The loquacious Lee and husband Michael Epp moved over from Vancouver 13 years ago when son Paul was one years old and have since added the now 10-year-old Venice. An architect, Lee was laid-off last December and by New Year’s Eve, had a pet store.

“I love that about my wife,” Epp, who sat outside the pet store studying lines for a local play, said. “I mean she didn’t just sit around and mope about it. Within two weeks she had this idea of a pet shop. We moved in on New Year’s Eve; at the stroke of midnight, I got the last bag off the truck.”

They opened the next day in a few feet of snow.

It has been a family project and when moved in they then became part of another family, the family of store owners up at Artisan, a group they speak highly of.

On that first day, Carlos and Joanne Vela-Martinez from neighbouring Cocoa West Chocolatiers brought over warm drinks and chocolates shaped like animals and became their very first customers. They bought cat toys.

Mom reports that Venice is great with customers and at answering the phone, while Paul designed and built the website (bowenslittlepetshop.com) and wrote the slogan that currently hangs on the sign out front: Big enough to Serve you – Small enough to Care. He has another slogan upcoming that Lee won’t yet reveal.

Bowen’s Little Pet Shop’s most famous customer to date? Former Vancouver mayor Sam Sullivan showed up one day with a small entourage.

Now if being the boss of your own business and running a dog show takes, well, takes bossiness, then that is something Joldine manages nicely. However, the bossiness she possesses is more the amusing type.

“Oh don’t write that down,” she instructs at one point. “What are you doing? Hey now don’t write it down that I said not to write it down. And don’t write it down that I said that, either!

“All right that’s it: I’m not saying anything else.”

Happily she does say more and soon enough along comes a usable instruction: “Ask me some questions about Dog Days,” she orders. Done.

It is the 16th Dog Days of Summer and it’s happening on Aug. 9 at the Union Steamship Marina lawns, with registration at 11 a.m. and events beginning at noon. It’s her first time organizing. Previously it was handled rather brilliantly by Rondy and Dorothy Dike, who will be helping this time around.

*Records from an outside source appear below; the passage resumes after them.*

Relaxed structures from a DFT study of interstitial Mo in Al2O3 (R-3c)

They can include metastable forms and reference structures, such as a clean host or a free molecule. Learned potentials proposed many of the starting structures, and made any amorphous part.

A periodic cell (Al32MoO48, charge +5, atomic moments summing to 0.9 μB), relaxed in r2SCAN:
81
Lattice="-4.7595 -8.2436 0 -9.5189 0 0 -4.7595 -2.7479 -8.6638" pbc="T T T"
Al -9.524 -8.274 -8.438
Al -11.939 -4.116 -8.438
Al -7.129 -4.102 -8.438
Al -14.291 -8.245 -8.186
O -8.743 -6.765 -7.671
O -11.026 -5.547 -7.67
O -8.826 -4.178 -7.67
O -8.605 -9.611 -7.571
O -11.151 -8.34 -7.551
O -6.257 -5.477 -7.551
O -13.556 -4.242 -7.571
O -11.185 -2.671 -7.551
O -6.432 -2.637 -7.571
O -13.333 -9.603 -7.533
O -15.946 -8.394 -7.532
O -13.593 -6.736 -7.532
Al -11.959 -6.887 -6.795
Al -7.115 -6.904 -6.794
Al -9.52 -2.7 -6.796
Al -4.771 -2.75 -6.772
Al -9.532 -5.496 -6.737
Al -16.687 -9.615 -6.258
Al -11.905 -9.634 -6.258
Al -14.28 -5.485 -6.258
O -15.021 -9.756 -5.416
O -10.292 -9.782 -5.409
O -12.619 -8.126 -5.415
O -7.889 -8.074 -5.38
O -15.231 -6.857 -5.415
O -10.318 -6.862 -5.441
O -12.583 -5.633 -5.38
O -7.955 -5.499 -5.443
O -10.32 -4.135 -5.441
O -5.439 -4.016 -5.409
O -8.122 -2.787 -5.382
O -12.861 -2.695 -5.409
Al -9.517 -8.42 -4.597
Al -14.291 -8.245 -4.585
Al -12.07 -4.048 -4.598
Al -7.007 -4.023 -4.598
Mo -9.531 -5.498 -4.327
Al -12.054 -6.972 -4.06
Al -6.992 -6.946 -4.06
Al -4.771 -2.75 -4.073
Al -9.544 -2.575 -4.06
O -10.94 -8.208 -3.277
O -6.479 -5.361 -3.278
O -11.173 -2.921 -3.278
O -6.201 -8.3 -3.249
O -13.623 -6.979 -3.25
O -8.741 -6.86 -3.216
O -11.107 -5.496 -3.215
O -8.744 -4.132 -3.217
O -3.831 -4.137 -3.243
O -6.443 -2.869 -3.243
O -8.769 -1.212 -3.249
O -4.041 -1.24 -3.242
Al -4.783 -5.51 -2.4
Al -7.156 -1.36 -2.4
Al -2.375 -1.38 -2.4
Al -9.541 -8.295 -1.863
Al -14.291 -8.245 -1.886
Al -9.531 -5.499 -1.923
Al -11.947 -4.091 -1.864
Al -7.103 -4.108 -1.863
O -12.63 -8.358 -1.087
O -7.877 -8.324 -1.107
O -5.506 -6.752 -1.087
O -12.805 -5.517 -1.107
O -5.469 -4.259 -1.126
O -7.912 -2.654 -1.107
O -3.116 -2.601 -1.126
O -10.457 -1.384 -1.087
O -5.729 -1.391 -1.125
O -10.236 -6.817 -0.988
O -8.037 -5.448 -0.989
O -10.319 -4.23 -0.988

H 12.415 9.545 5.355
O 0.548 3.688 5.499
O 1.956 12.52 5.632
C 0.524 10.074 5.812
Si 2.663 13.958 5.887
O 1.369 1.213 5.962
H 1.45 9.522 5.998
O 9.907 1.877 6.223
H 4.865 13.207 6.602
Si 0.898 2.596 6.669
H 12.643 10.433 6.873
H 4.294 0.926 7.015
H 10.231 4.842 7.081
H 9.082 13.028 7.112
C 4.041 13.744 7.085
H 3.132 3.447 7.21
O 12.115 2.426 7.601
Si 10.486 2.469 7.625
H 10.734 12.68 7.619
C 2.22 3.231 7.778
H 8.801 4.227 7.931
C 9.895 4.191 7.895
Xe 0.498 6.793 7.884
C 9.691 12.689 7.955
H 3.73 13.16 7.954
H 9.403 11.661 8.199
H 1.922 4.149 8.289
H 2.467 2.493 8.55
O 9.969 1.477 8.794
H 10.279 4.604 8.832
H 1.488 12.232 9.149
H 0.363 13.608 9.072
H 10.245 8.044 9.304
H 2.09 13.894 9.285
Si 9.459 13.774 9.423
C 1.268 13.225 9.556
H 5.032 1.578 9.672
O 7.877 13.931 9.761
H 12.535 3.666 9.852
H 4.465 4.239 9.927
H 4.743 13.635 9.973
C 5.053 0.617 10.197
H 3.27 5.519 10.207
C 10.153 7.836 10.373
H 10.513 6.818 10.553
H 9.092 7.875 10.638
C 4.053 4.918 10.68
O 10.217 13.16 10.724
H 11.148 3.174 10.83
C 12.151 3.607 10.874
H 4.85 5.598 10.997
O 10.687 10.568 10.957
H 4.429 0.709 11.093
Si 6.914 13.924 11.074
O 12.711 8.862 11.233
H 12.079 4.624 11.278
Si 11.087 9.045 11.381
H 6.961 9.372 11.42
Si 1.067 13.187 11.384
O 0.593 0.894 11.51
O 2.241 2.94 11.615
O 7.374 1.203 11.726
Si 10.855 12.027 11.654
O 6.972 12.426 11.715
Si 0.697 2.475 11.838
O 2.37 10 11.842
O 12.427 12.312 11.904
Si 3.379 3.987 12.117
O 2.412 12.632 12.115
O 4.659 11.277 12.181
Si 1.305 8.867 12.267
O 2.069 7.451 12.463
C 7.014 9.699 12.463
Si 3.103 11.248 12.585
H 9.751 2.962 12.658
Si 6.215 11.344 12.656
H 10.275 1.27 12.758
H 8.067 9.741 12.76
O 4.562 3.166 12.863
O 10.73 8.845 12.975
H 6.519 8.944 13.081
O 10.099 12.023 13.078

A cell of the film with one added Xe (18 C, 54 H, 45 O, 27 Si and 1 Xe atoms), relaxed in r2SCAN+rVV10:
145
Lattice="12.5733 0.129 0.0919 0.1428 13.7754 0.4231 0.101 0.4051 12.913" pbc="T T T"
Si 7.811 1.092 0.327
C 9.567 1.61 0.315
O 2.621 4.559 0.308
O 0.188 2.224 0.534
H 9.793 5.579 0.649
Si 1.868 5.906 0.778
O 0.494 8.819 0.778
O 6.886 2.297 0.925
O 0.277 5.587 0.971
H 9.944 1.78 1.328
Si 5.33 2.515 1.331
O 2.877 10.63 1.318
H 10.314 4.042 1.362
Si 11.531 8.726 1.355
O 6.187 11.444 1.356
C 10.136 5.099 1.573
O 2.254 1.133 1.687
Si 10.118 11.368 1.742
O 7.759 13.564 1.691
Si 0.768 1.704 1.943
H 5.48 4.884 1.98
O 4.835 1.147 2.082
O 10.977 10.043 2.086
Si 11.669 5.907 2.172
H 3.64 6.821 2.224
H 9.332 5.17 2.313
C 2.582 6.569 2.341
O 8.624 11.17 2.309
Si 7.305 12.145 2.316
O 11.436 7.507 2.403
O 10.833 12.634 2.422
C 5.147 3.957 2.457
Si 3.449 0.482 2.564
H 2.046 7.481 2.626
O 12.435 0.666 2.668
H 4.095 4.08 2.731
Si 3.038 11.172 2.829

Doc Morgan’s and the Bowen Island Dog Ranch are sponsors and the host is the Union Steamship Marina. Bill Thornton will MC and all the proceeds go to B.C. Guide Dog Services and Autism Support Dogs. Contests include best trick and the popular dog/owner lookalike contest. Admission is free and if you’d like to volunteer show up at 10 a.m.

Now there could be upwards of 400 people there, many with dogs, but it is likely that organizer Joldine Lee will have something that few others, if any, will have.

An allergy to each and every participant.